Its particularly appropriate, then, that a decent section of the permenent exhibition of the museum is about this trade. 'London, sugar and slavery' actually has some of the best exhibits in the museum and tells the tale in an engaging way. We often hear William Wilberforce eulogised as the father of abolition, so it was good to learn that it was only after there had been an influx of women into the movement that the Anti-Slavery Society changed its objectives to the immediate abolition of slavery. Wilberforce didn't think enslaved Africans were ready for freedom straight away, and in 1823 sabotaged an abolition bill presented to the House of Commons by the more radical Thomas Fowell Buxton.

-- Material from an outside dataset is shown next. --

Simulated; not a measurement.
{"formula": "Ta4MnPt5", "space_group": "P4/mmm", "property": "electric field gradients and quadrupole couplings", "method": {"name": "r²SCAN", "program": "dft", "known_error": "In our tests on 74 crystals, none a known magnet or with a U, 83 quadrupole couplings lay typically 10% from the measured ones, but small ones can be far off, and in four salts with nearly degenerate d orbitals Fe's Mössbauer splittings were mostly 1.6 to 3 times too large."}, "notes": ["Spin–orbit coupling is left out, which can move the gradients at and beside Ta and Pt. In our tests it moved some heavy elements' by next to nothing, and Bi's in Bi₂Se₃ by over half.", "The gradients are those of the magnetic state, whose order, uneven filling of the orbitals or slight distortion can give a site a gradient or an asymmetry that the structure's symmetry forbids.", "The remaining notes are on the crystal's structure and ground state.", "r²SCAN can give a metal moments that are too large, or that the real one lacks, and can choose the wrong order."], "caution": "Some of these results are doubtful; see the notes after them.", "values": {"sites": null}, "structure": {"cell": {"a": 2.813, "c": 20.041}, "sites": [["Ta", "2g", 0, 0, 0.1939], ["Ta", "2g", 0, 0, 0.3981], ["Mn", "1a", 0, 0, 0], ["Pt", "1d", 0.5, 0.5, 0.5], ["Pt", "2h", 0.5, 0.5, 0.0945], ["Pt", "2h", 0.5, 0.5, 0.2956]], "relaxed_in": "r²SCAN", "starting_structure": "a calculated one from the Alexandria database"}, "ground_state": {"method": "r²SCAN", "program": "dft", "energy_above_hull_meV_per_atom": 3, "magnetic_order": "antiferromagnetic"}, "notes_on_the_results": {"notes": ["The gradients are for atoms at rest. Vzz is the tensor's principal value of largest size, in 10²¹ V/m², and η its asymmetry. A site's number counts its element's sites in the structure's order. None is given as a value, since a gradient at Pt didn't settle.", "At Pt1, Vzz = −18.5 along c and η = 0. A coarser mesh of k-points changes it by 5%.", "The gradient at Pt2 didn't settle, since its Vzz of about +2.59 changes by 0.69 on a coarser mesh of k-points.", "At Pt3, Vzz = −18.6 along c and η = 0. A coarser mesh of k-points changes it by 7%.", "By Löwdin's projections, Pt1's d orbitals hold 8.81 electrons, and dxy + dx²−y² − (dxz + dyz)/2 − dz² is +0.04, with z along the axis of Vzz; Pt3's d orbitals hold 8.82 electrons, and dxy + dx²−y² − (dxz + dyz)/2 − dz² is +0.03, with z along the axis of Vzz. These counts move charge from anions to cations, so they compare only between sites with like neighbours, and to about 0.03 electron. A positive imbalance makes Vzz more positive, but uneven p orbitals, which aren't counted, often outweigh it.", "Vzz at other sites: Ta1 +4.17, Ta2 +6.52, Mn +0.11.", "At another element's site that isn't called unsure, a coarser mesh of k-points may change the gradient by up to a quarter, or by 0.04 × 10²¹ V/m² where it is small."]}, "run_times": {"this_property": ["r²SCAN single point with electric field gradients, 2 runs (40 atoms, spin-polarised, 800 eV cutoff): 5.7 min (121 k-points) and 12 min (169 k-points) on 16 vCPUs (AMD EPYC).", "r²SCAN single point (40 atoms, 324 k-points, spin-polarised): 3.5 min on 16 vCPUs (AMD EPYC).", "Together these used 5.7 vCPU-hours."]}}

Although I knew about Toussaint L'Ouverture and the Hatian revolution, a slave rebellion which defeated the French colonial forces and founded the free black state of Haiti, I didn't know that there were also armed rebellions against the British. The 'Maroons' formed a kind of guerilla army and fought British colonial forces in Jamaica. The museum also highlights, as CLR James did, that when slavery was abolished it was at least partly because some economists were starting to argue that free labour was a more efficient way of developing British capitalism.
The rest of the museum also contains some fascinating history focused on the Docklands area. Being a modern kind of museum, it is replete with reconstructions, interative screens and scale models, most of which work quite well. There's a moment near the beginning when its possible to hear three different recordings of Tony Robinson being annoyingly excited about the early history of London simultaneously, but thankfully this doesn't last past the first section. Further on you can investigate the 1889 London Dock strike or find out the origins of Lloyds insurance.
Unlike some London museums, this one isn't free, but your £5 will get you a year's entry. There's enough in the museum to make this worthwhile, and if you've never been to the Docklands its worth seeing this bizarre area of London. To get there we took a commuter catamaran from Embankment to Canary Wharf Pier which I can also recommend.